Autonomous systems have become integral to a wide range of applications, including robotics, self-driving cars, drones, and intelligent decision-making systems [1,2]. These systems are designed to operate independently, adapting to their environment and executing complex tasks without human intervention [3-5]. The rapid advancement in artificial intelligence (AI) and machine learning (ML) has enabled the development of such systems, yet the challenges of optimizing their performance in dynamic and unpredictable environments persist [6,7]. As autonomous systems tackle increasingly complex real-world tasks, ensuring their efficiency, robustness, and scalability was critical [8]. One promising approach to achieving these objectives was by combining Neural Architecture Search (NAS) with Reinforcement Learning (RL) [9]. This combination aims to enhance the decision-making and adaptability of autonomous systems while optimizing their underlying neural architectures [10,11].

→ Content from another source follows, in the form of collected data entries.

DFT results

Task: estimate the DFT-HSE06 result for the Ce_Mo defect in 2H-moly disulfide (P63/mmc, No. 194) (each chemical potential set to the energy per atom of the pure element) (remark: not converged with the cell's size; a lower state may be missing; a hybrid suits this metal reservoir poorly; not checked against measurements).
Answer: energy of formation for net charge 0 with the electron chemical potential at the VBM 0.59 eV

Task: estimate the DFT-r2SCAN result for an O atom (bonded to 1 In, 1 Ga and 1 Zn; 3.64 Å from the defect) at interstitial H (charge +1; as a hydroxyl; nearest metals Ga at 2.4 Å, Ga at 2.6 Å, In at 2.6 Å, Ga at 2.8 Å and Ga at 2.9 Å) in amorphous In-Ga-Zn oxide (In:Ga:Zn = 1:4:1) (remark: such values missed their lab check; a learned potential made the glass; includes a lasting rearrangement of the glass).
Answer: ¹⁷O quadrupole coupling constant (C_Q) 3.83 MHz and quadrupolar asymmetry 0.64

Task: estimate the rev-vdW-DF2 result for RuO(EtCp) adsorbed on Ru(10-15).
Answer: Ru-C bond length of the adsorbed species 2.38 Å and Ru-O bond length of the adsorbed species 2.01 Å

Task: estimate the RPBE//r²SCAN+rVV10 result for the etch step *YF2 + *O + HF(g) + H2O(g) → *YF2-F + *O-H + H2O(g) (HF splitting its H-F bond over YF2 and O, with H2O as the proton's relay) on fluorinated bixbyite Y2O3(111), with 3.1 bridging F per nm² (1.94 nm² slab cell) (remark: not checked against measurements).
Answer: coadsorption energy of the two molecules before reaction (negative = bound) -1.17 eV, energy of reaction between the separated reactants and the separated products -1.13 eV, E_rxn at the best site found, isolated reactants to isolated products -1.12 eV, energy of reaction from the isolated reactants to the adsorbed products, without desorption -1.71 eV and E_des of the gaseous product 0.58 eV

Q: What does transition-state theory on HSE06-D3(BJ)//r²SCAN+rVV10 give for the etch step (*O)2SiF(OH) + HCl(g) → (*O)SiClF(OH) + *OH (HCl breaking the Si-O back bond) on amorphous SiO2 with an OH coverage of 4.1 nm⁻² (site with one Si atom initially bonded to one F (1.59 Å) and three O (1.59, 1.61, 1.63 Å), 1.45 nm² surface cell) (remark: r2SCAN+rVV10 missed its lab check on barriers; one patch of a glass that a learned potential made; one site of one small amorphous model; the reference surface relaxed to a lower form; the surface is metastable, as it has a lower form)?
A: The log10 of the rate of passing over the activation barrier in s⁻¹ per available site, gas reactant at 1 Torr, 25 °C is -14.5, the log10 of the rate of passing over the activation barrier in s⁻¹ per available site, gas reactant at 1 Torr, 250 °C is -7.4, the log10 of the rate of passing over the activation barrier in s⁻¹ per available site, gas reactant at 1 Torr, 600 °C is -3.5, the log10 of the rate constant (s⁻¹) from the adsorbed state at 25 °C is -12.1, the log10 of the rate constant (s⁻¹) from the adsorbed state at 250 °C is -1.7 and the log10 of the rate constant (s⁻¹) from the adsorbed state at 600 °C is 3.8.

Q: What does DFT-HSE06 give for nitrogen substituting for oxygen in amorphous indium gallium zinc oxide (In:Ga:Zn = 1:2:1) (O site, pre-defect bonds 1.82/1.87 Å to Ga and 2.08 Å to In, E_F = E_C, vs. ½N2 and ½O2) (remark: a learned potential made the glass; not checked against measurements, and a related check on crystals missed; one site in one model)?
A: The formation energy of the defect in the +1 charge state is 6.22 eV and the formation energy of the defect in the -1 charge state is 3.96 eV.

Neural Architecture Search (NAS) has emerged as a transformative technique that automates the design of neural networks [12]. Traditionally, neural network architectures were manually designed, relying on the expertise of researchers and practitioners [13]. However, this manual process can be time-consuming and limited in its ability to explore diverse design spaces [14]. NAS automates the discovery of optimal architectures by leveraging search algorithms, allowing for the exploration of a wide range of neural network configurations [15,16]. By applying NAS, researchers can identify architectures that are well-suited to specific tasks, leading to improved performance and reduced resource consumption [17,18]. NAS allows for the development of highly specialized neural architectures that can adapt to the unique demands of different environments, thus improving the efficiency and effectiveness of these systems [19,20].